What to work on: Look through the data that follows and copy each line with the string "atomic".

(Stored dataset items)
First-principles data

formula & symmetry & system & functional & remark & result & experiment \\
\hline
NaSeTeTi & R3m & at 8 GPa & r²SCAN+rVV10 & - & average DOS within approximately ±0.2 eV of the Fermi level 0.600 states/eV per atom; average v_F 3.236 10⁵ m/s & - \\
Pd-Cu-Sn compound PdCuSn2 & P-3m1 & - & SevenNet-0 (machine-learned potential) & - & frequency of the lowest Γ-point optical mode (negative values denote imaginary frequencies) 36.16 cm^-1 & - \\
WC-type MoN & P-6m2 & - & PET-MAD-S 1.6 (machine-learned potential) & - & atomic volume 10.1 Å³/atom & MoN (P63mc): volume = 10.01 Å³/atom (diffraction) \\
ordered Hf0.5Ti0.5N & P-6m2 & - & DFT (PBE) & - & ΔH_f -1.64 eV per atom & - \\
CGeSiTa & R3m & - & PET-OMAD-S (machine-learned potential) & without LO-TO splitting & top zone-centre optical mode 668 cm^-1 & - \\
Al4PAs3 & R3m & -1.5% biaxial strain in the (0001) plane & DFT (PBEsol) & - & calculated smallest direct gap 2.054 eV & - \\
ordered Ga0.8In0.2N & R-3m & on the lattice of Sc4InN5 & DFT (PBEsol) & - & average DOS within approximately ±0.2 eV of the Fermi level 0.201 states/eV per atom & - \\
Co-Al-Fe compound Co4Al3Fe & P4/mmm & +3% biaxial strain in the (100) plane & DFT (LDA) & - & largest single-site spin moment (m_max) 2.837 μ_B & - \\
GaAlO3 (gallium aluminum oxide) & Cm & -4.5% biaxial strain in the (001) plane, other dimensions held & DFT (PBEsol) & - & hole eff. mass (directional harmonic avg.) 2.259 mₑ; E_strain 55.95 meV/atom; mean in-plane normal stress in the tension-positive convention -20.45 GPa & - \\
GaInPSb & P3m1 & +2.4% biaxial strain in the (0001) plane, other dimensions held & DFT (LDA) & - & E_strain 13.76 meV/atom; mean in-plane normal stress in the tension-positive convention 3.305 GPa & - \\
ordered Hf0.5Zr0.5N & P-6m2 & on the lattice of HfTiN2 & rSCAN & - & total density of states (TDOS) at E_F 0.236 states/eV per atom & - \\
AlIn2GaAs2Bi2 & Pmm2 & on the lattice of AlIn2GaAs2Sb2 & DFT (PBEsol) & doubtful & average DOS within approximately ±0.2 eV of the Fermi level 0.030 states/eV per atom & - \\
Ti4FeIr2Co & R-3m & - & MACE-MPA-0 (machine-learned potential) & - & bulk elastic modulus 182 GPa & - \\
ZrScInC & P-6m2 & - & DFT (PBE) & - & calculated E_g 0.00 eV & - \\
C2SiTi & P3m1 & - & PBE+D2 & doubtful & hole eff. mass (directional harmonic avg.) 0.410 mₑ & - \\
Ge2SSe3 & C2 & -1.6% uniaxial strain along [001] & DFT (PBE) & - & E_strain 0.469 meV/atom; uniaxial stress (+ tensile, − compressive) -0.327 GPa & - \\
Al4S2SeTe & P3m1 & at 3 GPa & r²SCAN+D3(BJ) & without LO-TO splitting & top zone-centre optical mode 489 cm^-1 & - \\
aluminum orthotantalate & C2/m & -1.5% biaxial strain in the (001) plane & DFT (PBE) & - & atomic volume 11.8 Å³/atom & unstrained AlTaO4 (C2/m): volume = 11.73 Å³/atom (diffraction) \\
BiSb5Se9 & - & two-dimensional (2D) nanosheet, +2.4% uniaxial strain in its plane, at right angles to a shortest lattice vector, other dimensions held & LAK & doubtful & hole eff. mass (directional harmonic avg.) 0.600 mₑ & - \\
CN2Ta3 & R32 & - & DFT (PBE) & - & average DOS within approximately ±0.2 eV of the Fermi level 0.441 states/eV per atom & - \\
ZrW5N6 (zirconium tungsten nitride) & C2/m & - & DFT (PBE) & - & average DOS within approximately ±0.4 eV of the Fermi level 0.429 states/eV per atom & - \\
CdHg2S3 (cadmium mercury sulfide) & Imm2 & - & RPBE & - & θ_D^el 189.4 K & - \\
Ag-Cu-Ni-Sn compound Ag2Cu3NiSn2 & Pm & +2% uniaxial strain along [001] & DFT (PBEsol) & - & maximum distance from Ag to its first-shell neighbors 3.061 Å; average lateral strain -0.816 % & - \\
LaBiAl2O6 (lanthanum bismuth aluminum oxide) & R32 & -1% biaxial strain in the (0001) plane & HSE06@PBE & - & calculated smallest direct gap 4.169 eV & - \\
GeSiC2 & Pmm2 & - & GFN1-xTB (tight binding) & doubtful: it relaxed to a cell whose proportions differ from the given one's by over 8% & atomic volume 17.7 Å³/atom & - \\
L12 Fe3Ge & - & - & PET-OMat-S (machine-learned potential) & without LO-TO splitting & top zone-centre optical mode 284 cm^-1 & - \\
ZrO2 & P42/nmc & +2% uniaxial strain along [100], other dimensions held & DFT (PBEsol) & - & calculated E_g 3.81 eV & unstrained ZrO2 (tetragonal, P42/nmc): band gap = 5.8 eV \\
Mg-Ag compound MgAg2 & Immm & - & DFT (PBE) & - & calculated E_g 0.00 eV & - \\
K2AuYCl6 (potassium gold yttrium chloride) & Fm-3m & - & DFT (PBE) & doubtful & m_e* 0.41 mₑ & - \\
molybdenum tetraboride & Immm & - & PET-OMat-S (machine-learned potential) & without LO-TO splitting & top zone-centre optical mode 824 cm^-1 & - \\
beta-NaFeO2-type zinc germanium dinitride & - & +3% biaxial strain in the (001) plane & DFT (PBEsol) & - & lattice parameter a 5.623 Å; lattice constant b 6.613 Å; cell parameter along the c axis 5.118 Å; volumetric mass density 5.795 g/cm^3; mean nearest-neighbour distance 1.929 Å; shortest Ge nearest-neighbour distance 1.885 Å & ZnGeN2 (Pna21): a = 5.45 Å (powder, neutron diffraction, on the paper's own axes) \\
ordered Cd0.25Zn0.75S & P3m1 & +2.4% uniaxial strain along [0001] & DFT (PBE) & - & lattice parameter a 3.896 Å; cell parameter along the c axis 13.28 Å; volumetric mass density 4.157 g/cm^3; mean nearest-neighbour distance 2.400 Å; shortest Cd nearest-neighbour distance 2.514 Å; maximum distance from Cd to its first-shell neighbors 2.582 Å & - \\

Answer to this task:
WC-type MoN & P-6m2 & - & PET-MAD-S 1.6 (machine-learned potential) & - & atomic volume 10.1 Å³/atom & MoN (P63mc): volume = 10.01 Å³/atom (diffraction) \\
aluminum orthotantalate & C2/m & -1.5% biaxial strain in the (001) plane & DFT (PBE) & - & atomic volume 11.8 Å³/atom & unstrained AlTaO4 (C2/m): volume = 11.73 Å³/atom (diffraction) \\
GeSiC2 & Pmm2 & - & GFN1-xTB (tight binding) & doubtful: it relaxed to a cell whose proportions differ from the given one's by over 8% & atomic volume 17.7 Å³/atom & - \\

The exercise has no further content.